◆ WORK INSTRUCTION:
Your answer should be the lines below from the one holding "Te 1.091 5.154 12.291" through the one holding "SiS2 (P21/c), at 2 GPa, relaxed in LDA", copied exactly and with nothing else.

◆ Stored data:
-- Opening Marker --
Relaxed surfaces of Sc4AsTe3 (Cmmm)

Miller indices refer to the conventional cell with roughly a = 8.3 Å, b = 11.6 Å, c = 4.1 Å. A slab's termination, or an adsorbate's site, needn't be the most stable one. Unless it was free, the lattice is the bulk crystal's, which may come from another functional.

A (201) slab with N added as an adsorbate (As3NSc12Te9), relaxed in RPBE with the first 15 atoms held:
25
Lattice="8.2971 0 0 -0.026 8.297 0 0 0 21.1378" pbc="T T F"
Te 5.161 1.027 6.121
Te 1.01 5.164 6.121
Te 1.021 1.024 6.239
As 5.15 5.166 6.354
Sc 7.067 3.25 6.555
Sc 3.228 7.077 6.555
Sc 7.06 7.082 6.555
Sc 3.211 3.221 6.72
Sc 5.03 5.046 9.238
Sc 5.038 1.225 9.319
As 3.124 3.134 9.319
Te 7.272 3.134 9.319
Sc 1.209 5.042 9.319
Te 3.111 7.282 9.319
Te 7.259 7.282 9.319
Sc 1.224 1.221 9.327
Sc 3.212 3.15 11.896
As 1.016 1.505 12.144
Sc 7.132 3.176 12.068
Sc 2.68 7.594 12.233
Sc 7.657 7.56 12.226
Te 1.049 5.074 12.383
Te 5.167 5.355 12.397
Te 5.185 1.035 12.536
N 1.012 8.112 13.171

A (201) slab with N added as an adsorbate (As3NSc12Te9), relaxed in RPBE with the first 15 atoms held:
25
Lattice="8.2971 0 0 -0.026 8.297 0 0 0 21.1378" pbc="T T F"
Te 5.161 1.027 6.121
Te 1.01 5.164 6.121
Te 1.021 1.024 6.239
As 5.15 5.166 6.354
Sc 7.067 3.25 6.555
Sc 3.228 7.077 6.555
Sc 7.06 7.082 6.555
Sc 3.211 3.221 6.72
Sc 5.03 5.046 9.238
Sc 5.038 1.225 9.319
As 3.124 3.134 9.319
Te 7.272 3.134 9.319
Sc 1.209 5.042 9.319
Te 3.111 7.282 9.319
Te 7.259 7.282 9.319
Sc 1.213 1.195 9.294
Sc 3.062 3.047 11.906
As 0.971 1.244 12.037
Sc 7.249 3.074 12.115
Te 1.091 5.154 12.291
Te 5.191 5.148 12.351
Te 5.08 1.051 12.457
Sc 7.309 7.459 12.702
Sc 1.798 7.671 13.764
N 0.049 7.512 14.297
Relaxed structures: SiS2

Hydrostatic pressure was applied to SiS2. The atoms and the lattice relaxed at each pressure.

SiS2 (P21/c), at 2 GPa, relaxed in HSE06+D3 (VASP):
{"group": "P2_1/c", "cell": {"a": 6.042, "b": 7.61, "c": 5.772, "beta": 104.54}, "sites": [["S", "4e", 0.2314, 0.6102, 0.5108], ["S", "4e", 0.2613, 0.1365, 0.4995], ["Si", "4e", 0.1276, 0.1353, 0.1229]]}

SiS2 (P21/c), at 2 GPa, relaxed in rVV10 (our DFT code):
{"group": "P2_1/c", "cell": {"a": 6.006, "b": 7.566, "c": 5.837, "beta": 105.06}, "sites": [["S", "4e", 0.2359, 0.6136, 0.5105], ["S", "4e", 0.2679, 0.131, 0.5082], ["Si", "4e", 0.1321, 0.1351, 0.1294]]}

SiS2 (P21/c), at 2 GPa, relaxed in r2SCAN+D3(BJ) (our DFT code):
{"group": "P2_1/c", "cell": {"a": 5.999, "b": 7.503, "c": 5.783, "beta": 105.08}, "sites": [["S", "4e", 0.2341, 0.6129, 0.511], ["S", "4e", 0.2644, 0.1324, 0.5053], ["Si", "4e", 0.1298, 0.1351, 0.1272]]}

SiS2 (P21/c), at 2 GPa, relaxed in LDA (SIESTA):
{"group": "P2_1/c", "cell": {"a": 5.861, "b": 7.264, "c": 5.711, "beta": 105.59}, "sites": [["S", "4e", 0.2408, 0.6186, 0.5129], ["S", "4e", 0.2733, 0.1207, 0.5257], ["Si", "4e", 0.134, 0.1358, 0.1413]]}

SiS2 (P21/c), at 4 GPa, relaxed in HSE06+D3 (VASP):
{"group": "P2_1/c", "cell": {"a": 5.908, "b": 7.382, "c": 5.722, "beta": 105.34}, "sites": [["S", "4e", 0.2357, 0.6148, 0.5108], ["S", "4e", 0.2688, 0.1293, 0.5115], ["Si", "4e", 0.1322, 0.1352, 0.1312]]}

SiS2 (P21/c), at 4 GPa, relaxed in rVV10 (our DFT code):
{"group": "P2_1/c", "cell": {"a": 5.926, "b": 7.349, "c": 5.798, "beta": 105.88}, "sites": [["S", "4e", 0.2383, 0.6178, 0.5103], ["S", "4e", 0.273, 0.1244, 0.5183], ["Si", "4e", 0.1356, 0.135, 0.1366]]}

SiS2 (P21/c), at 4 GPa, relaxed in r2SCAN+D3(BJ) (our DFT code):
{"group": "P2_1/c", "cell": {"a": 5.905, "b": 7.29, "c": 5.744, "beta": 105.9}, "sites": [["S", "4e", 0.2371, 0.6172, 0.5108], ["S", "4e", 0.2702, 0.1258, 0.5155], ["Si", "4e", 0.1336, 0.1351, 0.1344]]}

SiS2 (P21/c), at 4 GPa, relaxed in LDA (SIESTA):
{"group": "P2_1/c", "cell": {"a": 5.802, "b": 7.067, "c": 5.682, "beta": 106.4}, "sites": [["S", "4e", 0.2427, 0.6226, 0.5135], ["S", "4e", 0.2775, 0.1142, 0.535], ["Si", "4e", 0.1369, 0.1358, 0.1481]]}

SiS2 (P21/c), at 8 GPa, relaxed in HSE06+D3 (VASP):
{"group": "P2_1/c", "cell": {"a": 5.758, "b": 7.058, "c": 5.651, "beta": 106.4}, "sites": [["S", "4e", 0.2409, 0.621, 0.5117], ["S", "4e", 0.2761, 0.1184, 0.5279], ["Si", "4e", 0.137, 0.1352, 0.1431]]}

SiS2 (P21/c), at 8 GPa, relaxed in rVV10 (our DFT code):
{"group": "P2_1/c", "cell": {"a": 5.807, "b": 7.063, "c": 5.732, "beta": 106.75}, "sites": [["S", "4e", 0.2422, 0.623, 0.5107], ["S", "4e", 0.278, 0.1151, 0.5316], ["Si", "4e", 0.1391, 0.1349, 0.1463]]}

SiS2 (P21/c), at 8 GPa, relaxed in r2SCAN+D3(BJ) (our DFT code):
{"group": "P2_1/c", "cell": {"a": 5.772, "b": 7.016, "c": 5.677, "beta": 106.7}, "sites": [["S", "4e", 0.2417, 0.6223, 0.511], ["S", "4e", 0.276, 0.1167, 0.5286], ["Si", "4e", 0.1375, 0.1349, 0.1439]]}

SiS2 (P21/c), at 8 GPa, relaxed in LDA (VASP):
{"group": "P2_1/c", "cell": {"a": 5.672, "b": 6.878, "c": 5.617, "beta": 106.83}, "sites": [["S", "4e", 0.2461, 0.6262, 0.5149], ["S", "4e", 0.2809, 0.1092, 0.543], ["Si", "4e", 0.1396, 0.1349, 0.1539]]}

Relaxed structures: Fe2PtNi5

Biaxial strain was applied to Fe2PtNi5 in the (100) plane. Positive strain is tensile. The atoms and the rest of the lattice relaxed, so that the only stress is the imposed one.

Fe2PtNi5 (Pmmm), -1.2% biaxial strain in the (100) plane, spin-polarized, relaxed in PBEsol (VASP):
{"group": "Pmmm", "cell": {"a": 3.525, "b": 3.615, "c": 7.006}, "sites": [["Fe", "2q", 0, 0, 0.2625], ["Ni", "1d", 0.5, 0, 0.5], ["Ni", "1e", 0, 0.5, 0], ["Ni", "1g", 0, 0.5, 0.5], ["Ni", "2t", 0.5, 0.5, 0.2587], ["Pt", "1b", 0.5, 0, 0]]}

Fe2PtNi5 (Pmmm), -2.4% biaxial strain in the (100) plane, spin-polarized, relaxed in PBEsol (VASP):
{"group": "Pmmm", "cell": {"a": 3.482, "b": 3.662, "c": 6.921}, "sites": [["Fe", "2q", 0, 0, 0.2635], ["Ni", "1d", 0.5, 0, 0.5], ["Ni", "1e", 0, 0.5, 0], ["Ni", "1g", 0, 0.5, 0.5], ["Ni", "2t", 0.5, 0.5, 0.2583], ["Pt", "1b", 0.5, 0, 0]]}

Fe2PtNi5 (Pmmm), -3.6% biaxial strain in the (100) plane, spin-polarized, relaxed in PBEsol (VASP):
{"group": "Pmmm", "cell": {"a": 3.44, "b": 3.708, "c": 6.836}, "sites": [["Fe", "2q", 0, 0, 0.2645], ["Ni", "1d", 0.5, 0, 0.5], ["Ni", "1e", 0, 0.5, 0], ["Ni", "1g", 0, 0.5, 0.5], ["Ni", "2t", 0.5, 0.5, 0.2578], ["Pt", "1b", 0.5, 0, 0]]}

Fe2PtNi5 (Pmmm), -3.6% biaxial strain in the (100) plane, other dimensions held, spin-polarized, relaxed in PBEsol (VASP):
{"group": "Pmmm", "cell": {"a": 3.44, "b": 3.567, "c": 6.836}, "sites": [["Fe", "2q", 0, 0, 0.2636], ["Ni", "1d", 0.5, 0, 0.5], ["Ni", "1e", 0, 0.5, 0], ["Ni", "1g", 0, 0.5, 0.5], ["Ni", "2t", 0.5, 0.5, 0.2592], ["Pt", "1b", 0.5, 0, 0]]}

Relaxed structures: PtCuAl4

The amount of In in PtCuAl4 was varied, by putting it in place of one Al atom in cells of 24 and 6 atoms. In each cell the atoms and the lattice relaxed.

In substituting for Al in PtCuAl4 (I422), 6.25% In, relaxed in PBE (GPAW):
24
Lattice="6.2119 0.0592 -5.0616 -6.1568 -0.0042 -4.9958 0.0042 6.1568 4.9958" pbc="T T T"
Al 2.173 0.976 -6.27
Al -0.905 2.135 -6.251
Pt 3.124 3.121 -5.075
Cu 0.041 6.154 -5.055
Pt -2.981 3.132 -5.048
Al -2.101 0.974 -3.785
Al 4.068 0.986 -3.811
Al 1.029 2.121 -3.788
In -5.294 2.227 -3.755
Al -0.881 4.031 -3.788
Al 2.176 5.251 -3.791
Cu 3.131 3.105 -2.557
Pt 0.028 0.025 -2.501
Cu -3.005 3.109 -2.521
Pt 0.017 6.13 -2.528
Al 2.173 0.976 -1.306
Al -0.959 2.121 -1.286
Al 1.015 4.054 -1.325
Al -2.094 5.208 -1.279
Al 4.099 5.247 -1.301
Al -5.184 4.049 -1.229
Cu 0.048 6.175 -0.023
Al -1.116 4.21 1.241
Al 2.167 5.238 1.23

In substituting for Al in PtCuAl4 (I422), 25% In, relaxed in PBE (GPAW):
6
Lattice="-3.1313 3.0462 2.5657 3.0462 -3.1313 2.5657 3.2474 3.2474 -2.6683" pbc="T T T"
Al 4.149 1.014 1.177
In 0.931 2.231 1.232
Al -1.026 4.189 1.232
Al 2.148 -0.987 1.286
Pt 0.013 -0.098 2.566
Cu -3.064 2.979 2.566

Relaxed point defects in Bi3OSe3 (P63/m)

Each is one defect in a periodic cell, named by the atoms that it adds and removes. Nearby atoms may have rearranged, and its site needn't be the most stable one. Unless it was free, the lattice is the bulk crystal's, which may come from another functional.

One Bi vacancy (Bi23O8Se24), relaxed in r2SCAN+rVV10:
55
Lattice="-4.3029 7.4529 -6.1049 0 0 -12.2099 -12.9087 -7.4529 -24.4197" pbc="T T T"
O -12.97 -2.543 -35.103
Bi -14.253 -0.918 -35.103
Bi -10.827 -5.254 -32.138
Bi -11.607 0.686 -32.096
Se -13.921 -4.702 -31.954
Se -14.289 -0.56 -32.036
O -12.924 2.444 -32.037
Se -11.005 -5.228 -28.998
Bi -13.808 -4.515 -28.998
O -12.899 -2.503 -28.998
Bi -10.719 -2.342 -28.998
Bi -14.179 -0.658 -28.998
Se -11.476 0.474 -28.998
Se -13.921 -4.702 -26.043
Se -14.289 -0.56 -25.961
O -12.924 2.444 -25.96
Bi -10.827 -5.254 -25.859
Bi -7.727 -2.983 -25.922
Se -10.538 -2.319 -25.95
Bi -11.607 0.686 -25.901
Se -9.613 2.769 -25.944
Se -11.075 -5.309 -22.894
Se -7.575 -2.82 -22.894
Bi -10.905 -2.44 -22.894
Se -11.487 0.505 -22.894
Se -6.672 2.244 -22.894
Bi -9.504 2.914 -22.894
O -8.608 4.936 -22.894
Bi -7.727 -2.983 -19.865
Se -10.538 -2.319 -19.837
Se -5.692 -0.557 -19.839
Bi -6.472 2.218 -19.828
Se -9.613 2.769 -19.844
Se -6.186 5.156 -19.839
Se -7.6 -2.834 -16.789
Bi -5.581 -0.758 -16.789
Se -2.908 0.495 -16.789
Se -6.675 2.241 -16.789
Bi -9.514 2.945 -16.789
Se -3.289 4.691 -16.789
O -8.582 4.945 -16.789
Bi -6.393 5.222 -16.789
Se -5.692 -0.557 -13.739
Bi -2.933 0.703 -13.725
Bi -6.472 2.218 -13.749
O -4.28 2.442 -13.73
Bi -3.349 4.444 -13.691
Se -6.186 5.156 -13.738
Bi -5.529 -0.697 -10.684
Se -2.885 0.514 -10.684
Se -3.361 4.588 -10.684
Bi -6.355 5.17 -10.684
Bi -3.349 4.444 -7.677
Bi -2.933 0.703 -7.643
O -4.28 2.442 -7.637

Relaxed structures: Ra2TeH2

The outermost plane of H on both faces of a (101) film of Ra2TeH2 was replaced by F, Cl or I. The film has 10 atoms in its cell. They relaxed, at the in-plane lattice that an earlier step gave it.

A (101) film of Ra2TeH2, about 8 Å thick (on the ordered crystal's own axes), relaxed in PBEsol (VASP):
10
Lattice="4.4474 0 0 -2.2237 7.4175 0 0 0 20.2992" pbc="T T F"
Ra 2.224 0.853 6.713
H 0 2.282 6.812
Te 2.224 6.156 8.214
H 2.224 1.931 9.024
Ra 0 3.512 9.309
Ra 0 7.324 10.99
H 0 1.487 11.275
Te 2.224 4.68 12.085
H 2.224 1.136 13.487
Ra 0 2.565 13.586

A (101) film of Ra2TeH2, about 8 Å thick (on the ordered crystal's own axes), with F for the outermost H, relaxed in PBEsol (VASP):
10
Lattice="4.4474 0 0 -2.2237 7.4175 0 0 0 19.8747" pbc="T T F"
Ra 2.224 0.906 6.548
F 0 2.264 6.66
Te 2.224 6.135 7.982
H 2.224 1.947 8.855
Ra 0 3.523 9.093
Ra 0 7.312 10.782
H 0 1.471 11.019
Te 2.224 4.701 11.892
F 2.224 1.154 13.215
Ra 0 2.512 13.327

A (101) film of Ra2TeH2, about 8 Å thick (on the ordered crystal's own axes), with Cl for the outermost H, relaxed in PBEsol (VASP):
10
Lattice="4.4474 0 0 -2.2237 7.4175 0 0 0 19.8747" pbc="T T F"
Cl 0 2.694 5.899
Ra 2.224 0.624 6.378
Te 2.224 6.212 8.13
H 2.224 1.876 8.672
Ra 0 3.475 9.063
Ra 0 7.361 10.812
H 0 1.543 11.203
Te 2.224 4.624 11.744
Ra 0 2.795 13.497
Cl 2.224 0.725 13.976

A (101) film of Ra2TeH2, about 8 Å thick (on the ordered crystal's own axes), with I for the outermost H, relaxed in PBEsol (VASP):
10
Lattice="4.4474 0 0 -2.2237 7.4175 0 0 0 19.8747" pbc="T T F"
I 0 3.041 5.452
Ra 2.224 0.499 6.308
Te 2.224 6.253 8.181
H 2.224 1.852 8.604
Ra 0 3.448 9.058
Ra 0 7.388 10.817
H 0 1.566 11.271
Te 2.224 4.583 11.693
Ra 0 2.92 13.567
I 2.224 0.378 14.423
-- Closing Marker --
◆ SOLUTION TO THE EXERCISE:
Te 1.091 5.154 12.291
Te 5.191 5.148 12.351
Te 5.08 1.051 12.457
Sc 7.309 7.459 12.702
Sc 1.798 7.671 13.764
N 0.049 7.512 14.297
Relaxed structures: SiS2

Hydrostatic pressure was applied to SiS2. The atoms and the lattice relaxed at each pressure.

SiS2 (P21/c), at 2 GPa, relaxed in HSE06+D3 (VASP):
{"group": "P2_1/c", "cell": {"a": 6.042, "b": 7.61, "c": 5.772, "beta": 104.54}, "sites": [["S", "4e", 0.2314, 0.6102, 0.5108], ["S", "4e", 0.2613, 0.1365, 0.4995], ["Si", "4e", 0.1276, 0.1353, 0.1229]]}

SiS2 (P21/c), at 2 GPa, relaxed in rVV10 (our DFT code):
{"group": "P2_1/c", "cell": {"a": 6.006, "b": 7.566, "c": 5.837, "beta": 105.06}, "sites": [["S", "4e", 0.2359, 0.6136, 0.5105], ["S", "4e", 0.2679, 0.131, 0.5082], ["Si", "4e", 0.1321, 0.1351, 0.1294]]}

SiS2 (P21/c), at 2 GPa, relaxed in r2SCAN+D3(BJ) (our DFT code):
{"group": "P2_1/c", "cell": {"a": 5.999, "b": 7.503, "c": 5.783, "beta": 105.08}, "sites": [["S", "4e", 0.2341, 0.6129, 0.511], ["S", "4e", 0.2644, 0.1324, 0.5053], ["Si", "4e", 0.1298, 0.1351, 0.1272]]}

SiS2 (P21/c), at 2 GPa, relaxed in LDA (SIESTA):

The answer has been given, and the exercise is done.